Chamba's dying art of rumal embroidery on display

  • IANS

    IANS | New Delhi

    April 7, 2017 | 01:55 PM

Representational image (Photo: Getty Images)

Often called 'Paintings in Embroidery', the art of Chamba rumal is losing its relevance and the skills required for it are fast disappearing.

A skilful blend of painting and embroidery, these handkerchiefs are handcrafted by artisans and are a beautiful representation of the rich art traditions of Himachal Pradesh.

Earlier, Pahari miniature artists used to draw the outlines on fine handspun and hand woven unbleached muslin. Traditionally, women of the upper classes then embroidered upon these compositions using untwisted coloured silk floss.

The double satin stitch technique used is known as do-rukha and ensures exact duplication of the image on the reverse. 

The elaborate floral borders, ornamentation, portrayal of figures and animals reflect the sophistication of these miniature paintings. 

An ongoing exhibition here infuses a fresh lease of life into this dying art.

The exhibition "Raas: Life to a Dying Art", being organised by Delhi Crafts Council, is on at the India Habitat Centre till April 8.

"It would have been a pity if this beautiful art form was left to die.
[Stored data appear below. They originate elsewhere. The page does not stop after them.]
PET-OMAD-S (machine-learned potential) run on MnP-type PdSi (space group Pnma), +0.8% biaxial strain in the (010) plane finished: V/N = 14.6 A^3/atom [measured: unstrained PdSi (Pnma): volume = 14.51 Å³/atom (diffraction)]
PBEsol run on Ta₃Nb₂C₅ (space group R-3m, rhombohedral), +1% isotropic strain within the (0001) plane finished: density of states N(E) averaged over approximately EF ± 0.2 eV = 0.346 states/eV per atom, ΔE vs. the undeformed cell = 4.257 meV per atom, mean in-plane normal stress in the tension-positive convention = 6.172 GPa
PBEsol run on Zr₂N (space group P4₂/mnm, tetragonal) finished: density of states N(E) averaged over approximately EF ± 0.2 eV = 0.509 states/eV per atom
PBE+D3(BJ) run on SrPbAsI (space group Pmm2, orthorhombic) finished: V/N = 45.3 A^3/atom
SevenNet-0 (machine-learned potential) run on orthorhombic NiSi (space group Pnma, orthorhombic), -0.5% [010] uniaxial strain finished: V/N = 12.2 A^3/atom [measured: unstrained NiSi (Pnma): volume = 12.15 Å³/atom (diffraction)]
SevenNet-0 (machine-learned potential) run on SrNbAsS6 (space group P312) finished: elastic constant C44 = 9.54 GPa
GFN1-xTB (tight binding) run on TiO2(B) (space group C2/m) finished: computed band gap = 2.09 eV [measured: band gap = 3.0 eV (TiO2 (B), n-type)]
PBE run on Ta4VN5 (space group P-6m2), +1.6% biaxial strain in the (0001) plane, other dimensions held finished: density of states N(E) averaged over approximately EF ± 0.2 eV = 0.075 states/eV per atom
B3LYP+D3(BJ)-ATM run on In₃AlN₄ (space group R-3m, rhombohedral) finished: computed direct gap Eg,dir = 2.317 eV
PBE run on HfTi3O8 (space group C2/m), -1.6% uniaxial strain along [001] finished: CBM effective mass = 0.95 m_e
PBEsol run on BaSrO₂ (space group R-3m, rhombohedral), (11-20) biaxial strain, ε∥ = -3.6%, ε⊥ = 0 (remark: doubtful) finished: ΔE vs. the undeformed cell = 34.18 meV per atom
RPBE run on hexagonal WO3 (space group P6/mmm), +3% uniaxial strain along [1-100], other dimensions held finished: CBM effective mass = 0.25 m_e [measured: unstrained WO3 (P21/c): electron mass = 0.9 m_e (298 K, approximate value)]
LDA run on Cs2LiSbI6 (space group Fm-3m), +1.5% biaxial strain in the (001) plane finished: V/N = 39.7 A^3/atom
PBE run on Hf₂As₂S (space group P-3m1, trigonal) finished: ΔEf = -0.77 eV atom⁻¹
PBEsol run on ScGaAlInO6 (space group R3), -1.5% uniaxial strain along [0001] finished: computed band gap = 3.33 eV
MACE-MPA-0 (machine-learned potential) run on BSbO₄ (space group P6₄22, hexagonal) finished: ΔEf = -1.65 eV atom⁻¹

DFT results

DFT-PBEsol predicts that the neutral V_Si defect (site 4 of 6) in SnSi3C [Cm, no. 8] (30-atom supercell, elemental reference states) (remark: doubtful: this method may have relaxed the cell to another structure than the given one) has an E_form of -1.16 eV.
DFT-r2SCAN predicts that the (1 1 0) surface plane of Au4Ag4Sn [I4/mmm, no. 139] (t_film = 12.6 Å) has a surface energy of 1.10 J/m^2.
rigid-ion Morse (force field) predicts that Al2Si2O7 [C2/m, no. 12] (remark: doubtful: it relaxed to a cell whose proportions differ from the given one's by over 8%) has a minimum optical phonon frequency ω_min at the Γ point (imaginary modes negative) of -116.0 cm^-1.
r2SCAN+SOC predicts that a neutral Cs vacancy in Cs2Lu2Bi2S [I4/mmm] (35-atom cell) has a near-Fermi-level density of states (DOS, window half-width ≈ 0.4 eV) of 0.286 states/eV per atom.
formula	system	method	remark	core-level Co 2p3/2 binding-energy shift (relative to the substrate's own line) [eV]
bare CoSi2(111), ending in a Si-Co-Si trilayer	surface Co atom (bonded to 7 Si, and to Si of the adsorbate; 0.5 Å below the adsorbate-free surface's top heavy atom) beside intact adsorbed SiF2, coverage 0.91 per nm²	RPBE ΔSCF on r2SCAN+rVV10 geometries	its lab check passed, but had no case like this	0.01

Computed values

According to HSE06 hybrid DFT, FeAuGa<sub>2</sub> in Pmma has a net spin moment of 0.57 μ_B/atom. At the DFT (PBEsol) level, V6AlGa in P-4m2 (2 + 2 superlattice) (remark: doubtful) shows a net spin moment of 0.11 μ_B/atom. At the HSE03 level, Ti<sub>3</sub>Pb in Pm-3n shows a net spin moment of 0.92 μ_B/atom. According to rev-vdW-DF2+SOC, SmBiO<sub>2</sub>Br<sub>2</sub> in P4mm (1/1 superlattice) has a net spin moment of 0.83 μ_B/atom. At the optB88-vdW+SOC level, Pt<sub>4</sub>CoNi in P4/nmm shows a net spin moment of 0.60 μ_B/atom. At the DFT-LDA level, CrIr<sub>3</sub> in Pm-3m shows a net spin moment of 0.26 μ_B/atom. According to mBEEF, La2Ce2Au3Ga in Pmm2 (1 + 1 superlattice) has a net spin moment of 0.39 μ_B/atom. According to DFT (PBEsol), CoPdMnNi in R3m (1 + 1 superlattice) (remark: doubtful) has a net spin moment of 0.27 μ_B/atom. According to DFT (PBEsol), Zr<sub>2</sub>Mn<sub>2</sub>Zn<sub>6</sub>CuHg in R3m (1/1 superlattice) has a net spin moment of 0.25 μ_B/atom. According to DFT (PBEsol), Rh<sub>6</sub>CoNi in P4/mmm (1/1 superlattice) (remark: doubtful) has a net spin moment of 0.54 μ_B/atom. At the r²SCAN-L level, MnRhZn2 in P4/mmm shows a net spin moment of 1.02 μ_B/atom. Measurements on Co (Fm-3m) find a saturation moment per atom of 1.7 μB (fcc, approximate value). At the r2SCAN meta-GGA level, beta-cobalt shows a net spin moment of 1.82 μ_B/atom. According to r²SCAN-L, K<sub>2</sub>RuI<sub>6</sub> in Fm-3m has a net spin moment of 0.22 μ_B/atom. At the rVV10 level, Ni<sub>4</sub>Au in Immm shows a net spin moment of 0.43 μ_B/atom. According to HSE12s, Ca<sub>2</sub>VO<sub>3</sub> in P-3m1 (remark: not the ground state) has a net spin moment of 0.50 μ_B/atom. According to DFT (PBEsol), BaMg<sub>2</sub>Co in Cmcm has a net spin moment of 0.08 μ_B/atom.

First-principles data

r²SCAN gives BaMg$_{2}$AgSi (barium magnesium silver silicide) [I4mm] an atomic volume of 25.2 Å³ per atom. PBEsol predicts that the Ti-Co-Pd compound Ti$_{4}$CoPd [P4/mmm] has an atomic volume of 14.7 Å³ per atom. r²SCAN predicts that RhPt2Zn3 [P4/mmm] has an atomic volume of 13.8 Å³ per atom. r²SCAN predicts that the Ru-Ir compound RuIr$_{3}$ [P6$_{3}$/mmc] has an atomic volume of 14.0 Å³ per atom. MACE-MPA-0 (machine-learned potential) predicts that the Au-Ag-Zn compound Au$_{3}$Ag$_{2}$Zn$_{2}$ [C2/m] has an atomic volume of 17.1 Å³ per atom. PBEsol predicts that Sr$_{3}$In$_{3}$SnGe$_{2}$H$_{3}$ [R3] has an atomic volume of 21.9 Å³ per atom. r2SCAN+D3(BJ) gives NbPtS$_{3}$Se [Pm] an atomic volume of 19.4 Å³ per atom. PBEsol predicts that Ti$_{8}$Si$_{2}$C$_{3}$N [Cm] has an atomic volume of 12.3 Å³ per atom.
gaseous PtH(SiHCl2)(CH3)2 by ωB97X-D3(BJ) (remark: a species has a lower, rearranged form) → dipole moment 1.50 D
gaseous Rh(hfac)(cod), name: (1,5-cyclooctadiene)(hexafluoroacetylacetonato)rhodium by ωB97M-V without VV10//ωB97X-D3(BJ) → dipole moment 3.70 D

Within M06-SX, GaAl2N3 (P6_3mc, no. 186) (at 12 gigapascals) is found to have a theoretical band gap of 5.47 eV. Experimentally, GaAl2N3 (alloy, P63mc) has a band gap of 4.87 eV (film, optical transmittance and reflectance).
Within PET-OMAD-S (machine-learned potential), Al5As2Sb3 (R3m, no. 160) is found to have a wavenumber of the lowest-lying optical phonon at the Brillouin zone centre (negative if imaginary) of 38.68 cm^-1, an average κL at 300 K of 26.47 W m-1 K-1, a κL (⊥ c, 300 K) of 29.53 W m-1 K-1 and an average lattice thermal conductivity of the isotopically pure crystal at 300 K of 26.79 W m-1 K-1.
L12 TiCo3 (Pm-3m) (-2.4% biaxial strain in the (110) plane) was studied in BLYP+SOC (remark: doubtful: the cells may be in different spin or electronic states, so their differences needn't come from the stated change), where its DOS within ~0.2 eV of EF equals 1.360 states/eV per atom.
Within PET-OMat-S (machine-learned potential), InAl4P2Sb3 (Cm, no. 8) is found to have a formation enthalpy of -0.26 eV atom⁻¹.
Within r2SCAN, WTiSiGe3 (C2, no. 5) is found to have a V/N of 15.1 Å³/atom.
MgV2Te4 (C2/m) was studied in vdW-DF2, where its formation enthalpy equals -0.43 eV atom⁻¹.
Within mBEEF, VAu (P4/mmm) is found to have a V/N of 14.8 Å³/atom.
cesium potassium antimonide (Fm-3m, no. 225) was studied in RPA@r²SCAN, where its formation enthalpy equals -0.54 eV atom⁻¹.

In the absence of any institutional support or avenues to help them market their art form, many artisans had given up this tradition," a representative of the Delhi Crafts Council said.
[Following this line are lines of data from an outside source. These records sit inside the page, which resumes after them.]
Simulation summary

## ferroelectric lithium tantalate
PBE0 results
calculated E_g (direct): 6.21 eV
ρ: 7.46 g cm⁻³
measured: smallest direct gap = 4.9 eV (298 K), density = 7.45 g/cm³ (3m, single crystal)

## CsK₂InP₂ (space group Ibam, no. 72)
HSE results
calculated E_g (direct): 1.40 eV

## TlAuCl4 (space group P4/mcc)
HSE results
calculated E_g (direct): 1.97 eV

## RbNa₂TbCl₆ (space group R3, no. 146)
GGA-PBEsol results
remark: 4f levels left out
calculated E_g (direct): 5.23 eV

## Rb3Mg3H2F7 (space group Pmmm)
r²SCAN+rVV10 results
calculated E_g (direct): 6.48 eV

## Na₄SnW₃O₁₂ (space group Cc, no. 9)
HSE results
calculated E_g (direct): 4.44 eV

## Li₂Si₃B₂O₁₀ (space group C2, no. 5)
PBE0 results
calculated E_g (direct): 8.88 eV
ρ: 2.68 g cm⁻³

## Bi2ScAlO6 (space group R3)
HSE results
calculated E_g (direct): 4.28 eV
ρ: 7.79 g cm⁻³

## strontia (SrO) (space group P6₃/mmc, no. 194)
HSE results
calculated E_g (direct): 5.09 eV
measured: SrO (Fm-3m): smallest direct gap = 5.79 eV (at X, at an unstated temperature, by optical measurements, on a single crystal)

## Sr₄SiI₄ (space group C2/m, no. 12), no spin
r²SCAN+rVV10 results
calculated E_g (direct): 0.70 eV

## PbLu₂F₈ (space group C2/m, no. 12)
HSE results
calculated E_g (direct): 7.47 eV

## Cd₂P₃I (space group C2/c, no. 15)
HSE results
calculated E_g (direct): 2.31 eV
measured: Cd2P3I (Cc): band gap = 1.83 eV

## molybdenum diselenide (MoSe₂) (space group P6₃/mmc, no. 194)
HSE06+D3 results
calculated E_g (direct): 2.01 eV
ρ: 7.47 g cm⁻³
measured: smallest direct gap = 1.55 eV (single crystal, 300 K, A exciton transition energy, exciton binding not added, piezoreflectance), density = 6.9 g/cm³ (2H)

## Ca3TeBr4 (space group P-3m1)
HSE results
calculated E_g (direct): 3.95 eV

## TeO2 (space group P3221)
HSE results
calculated E_g (direct): 3.85 eV
measured: TeO2 (alpha-TeO2 (paratellurite), P41212): smallest direct gap = 3.79 eV (powder, diffuse reflectance spectroscopy)

## WSeBr4 (space group P21)
HSE results
calculated E_g (direct): 2.04 eV

## ordered K₀.₅Na₀.₅SnBr₃ (space group R3, no. 146)
HSE results
calculated E_g (direct): 2.80 eV

## aluminium tantalate (AlTaO₄) (space group I4₁md, no. 109)
r²SCAN results
calculated E_g (direct): 3.22 eV

## Na₂GeSeCl₂ (space group Pmn2₁, no. 31)
HSE results
calculated E_g (direct): 1.06 eV

## SrMn₂Sb₂ (space group P3̄m1, no. 164)
HSE results
calculated E_g (direct): 1.99 eV

## LiMg₂AlS₄ (space group Cmmm, no. 65)
r²SCAN results
calculated E_g (direct): 3.15 eV

## CsSbB₆O₁₂ (space group R3, no. 146)
HSE results
calculated E_g (direct): 6.84 eV

## Tl₂CuScBr₆ (space group Fm3̄m, no. 225)
HSE results
calculated E_g (direct): 3.36 eV

## Sn2BrF3 (space group P213)
HSE results
calculated E_g (direct): 4.10 eV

DFT results

| crystal | space group | case | theory | remark | result | measured |
|---|---|---|---|---|---|---|
| FeAg3 | #221 | - | PET-OMat-S (machine-learned potential) | not the ground state | lowest ω_opt(Γ) (< 0 if imaginary) 99.35 cm-1 | - |
| CuSnO2 | #129 | - | LDA | - | mean atomic volume 13.4 Å3/atom | - |
| TiWCo4 | F-43m | - | EAM (force field) | - | Hill-averaged shear modulus G_H 75.80 GPa; polycrystalline Young's modulus (Hill) 201.2 GPa; C11 273.3 GPa; C12 154.1 GPa; C44 89.05 GPa; Voigt-Reuss-Hill Poisson ratio ν_VRH 0.327 | - |
| InY3Al2N6 | #156 | - | SevenNet-0 (machine-learned potential) | - | C44 35.75 GPa; Voigt-Reuss-Hill Poisson ratio ν_VRH 0.364; longitudinal wave speed c_L in a polycrystal 6.108 km s⁻¹; transverse elastic wave velocity in the polycrystal 2.823 km s⁻¹; Debye temperature Θ_D from the average sound velocity 377.9 K | - |
| Ni6GaAl | #123 | +1.5% biaxial strain in the (001) plane | PET-OMat-S (machine-learned potential) | - | mean atomic volume 11.4 Å3/atom | - |
| WMoTe4 | - | 2D slab, +1% uniaxial strain along a shortest lattice vector | MACE-MPA-0 (machine-learned potential) | - | strain energy per atom 0.640 meV atom⁻¹; 2D uniaxial stress σ (positive in tension) 0.551 N/m | - |
| Zn2SbBr | #166 | - | r²SCAN | - | DOS within ~0.2 eV of E_F 0.238 states/eV per atom; ⟨v_F⟩ 8.193 10⁵ m/s | - |
| YGa4AlN6 | #8 | - | HSE06@PBE | - | calculated smallest valence-to-conduction band gap at the same k-point 3.296 eV | - |
| Lu4Co7Ni3Ga4 | #166 | - | GGA-PBE | - | ΔE_f -0.42 eV atom⁻¹ | - |
| NiAl (nickel monoaluminide) | #166 | started as C2/m | r²SCAN | - | mean atomic volume 12.2 Å3/atom | NiAl (Pm-3m): volume = 11.96 Å³/atom (diffraction) |
| MnSe2 (manganese diselenide) | #205 | - | GGA-PBEsol | - | ΔE_f -0.36 eV atom⁻¹ | - |
| RbLaS2 | #166 | +1% biaxial strain in the (0001) plane | GGA-PBEsol | - | calculated smallest valence-to-conduction band gap at the same k-point 2.829 eV | - |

r2SCAN+rVV10 predicts that the etch step (*Si)2(*SiH)Si(NH2) + HBr(g) → (*Si)2(*SiH)SiBr + NH3(g) (HBr replacing NH2) on silicon (100)-(2×1) surface whose dimers each carry one NH2 and one H, with NH2 always on the same side of the row (supercell cross-section 1.18 nm²) (remark: its k-points omit Γ, so the gap may be too wide) has a vacuum-aligned HOMO level of the starting slab of -4.54 eV, a pre-reaction lowest unoccupied energy level of the slab with respect to vacuum of -3.02 eV, a top of the slab's occupied states relative to vacuum at the end of the step, with any evolved gas removed of -4.85 eV and a lowest unoccupied orbital energy ε_LUMO of the slab relative to E_vac (post-step, any volatile product removed) of -3.29 eV.

r2SCAN+rVV10 gives the etch step (*O)2SiF2 + PF5(g) → (*O)SiF3 + *OPF4 (PF5 breaking the Si-O back bond) on hydroxylated α-quartz SiO2(0001) (9.7 geminal silanols/nm²) (supercell cross-section 1.44 nm²) a vacuum-aligned HOMO level of the starting slab of -8.17 eV, a pre-reaction lowest unoccupied energy level of the slab with respect to vacuum of -1.95 eV and an outward dipole moment of the cell at the TS relative to the unreacted surface of -0.04 e Å.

First-principles data

Q: What does vdW-DF2 give for a (010)-oriented surface of Cl4CsCu2Tl (space group I222) (d_slab = 7.9 Å)?
A: The valence band maximum below the vacuum level is 6.36 eV.

Q: What does rVV10 give for an ultrathin sheet of BiSiTe3 (space group P-31m) (2-layer slab)?
A: The valence band maximum below the vacuum level is 5.22 eV.

Task: estimate the HSE06 hybrid DFT result for a (100)-oriented surface of La2OSe2 (space group Cmc21) (d_slab = 4.2 Å).
Answer: valence band maximum below the vacuum level 6.37 eV

Q: What does r2SCAN meta-GGA give for an ultrathin sheet of AlBiSe?
A: The valence band maximum below the vacuum level is 4.53 eV.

Simulation summary

Li2CuAs (space group P63/mmc), (0001) surface by r2SCAN meta-GGA -> adsorption energy of H by r2SCAN 0.20 eV, adsorption energy of O by r2SCAN 0.44 eV, adsorption energy of H less that of O by r2SCAN -0.24 eV
Lu2ReC2 (space group Pnma) by r2SCAN meta-GGA -> volume 15.4 Å³/atom
Sc4CoZn3 (space group P4/mmm) by revTPSS -> calculated band gap 0.00 eV
HfTaSe4 (space group C2/m), (100)-oriented surface by r2SCAN+rVV10 -> work function 4.99 eV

First-principles data

compound & symmetry & functional & remark & E$_{f}$ [eV per atom] \\
\hline
spinel CdRh$_{2}$O$_{4}$ & - & DFT-LDA & doubtful: it includes the strain energy of another functional's geometry & -1.25 \\
CSi$_{2}$N$_{4}$ & P2$_{1}$/m, No. 11 & PET-OMAD-S (machine-learned potential) & - & -0.58 \\
LiDy$_{2}$Co$_{2}$ & P4/mbm, No. 127 & GGA-PBE & - & -0.07 \\
L12 AgPt3 & Pm-3m & r²SCAN+rVV10 & - & 0.00 \\
WS$_{3}$ & P4/mbm, No. 127 & GGA-PBEsol & - & -0.16 \\
Nb$_{2}$WVO$_{8}$ & Pmmm, No. 47 & GGA-PBEsol & - & -2.42 \\
Heusler ZrCu2Al & Fm-3m & PET-OMat-S (machine-learned potential) & - & -0.36 \\
InNaS & P4/mmm, No. 123 & DFT-LDA & - & -0.55 \\
fluorite-type PtSn$_{2}$ & - & optB86b-vdW & - & -0.47 \\
TiHf$_{2}$TaSi$_{4}$ & Pmmm, No. 47 & GGA-PBEsol & - & -0.48 \\
TaMoC2 & Pmm2 & GGA-PBEsol & - & -0.22 \\
BaPb$_{2}$Zr$_{3}$O$_{9}$ & Amm2, No. 38 & GGA-PBEsol & - & -2.84 \\
TaNb4N5 & C2/m & r²SCAN & doubtful: it includes the strain energy of another functional's geometry & -1.16 \\
InGa$_{2}$B$_{2}$As$_{5}$ & I$\bar{4}$m2, No. 119 & LAK & - & -0.06 \\
YInGaP3 & C2/m & PET-OMat-S (machine-learned potential) & - & -0.41 \\
Cs$_{5}$RbF$_{6}$ & P$\bar{3}$m1, No. 164 & SevenNet-0 (machine-learned potential) & - & -2.63 \\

"However, we decided to renew this tradition and revive it by initiating a series of measures, including training and skilling of artisans in this traditional art form, and efforts to popularize them," she added.

These rumals (handkerchiefs) are embroidered square cloths from chamba. They are generally used for covering platters, as gifts for auspicious occasions and for offerings to a deity. 

During weddings, rumals are exchanged between the families of the bride and groom as a token of goodwill. 

The exhibition here is showcasing a range of these handcrafted 'rumals' along with honouring artisans and craft persons, who have endeavoured to keep this unique art form alive.

A detailed study of old rumals in the collections of various museums across the country and abroad was undertaken for the show. 

A core collection of selected rumals was then re-created by the artisans from Chamba and exhibited at various cities across India.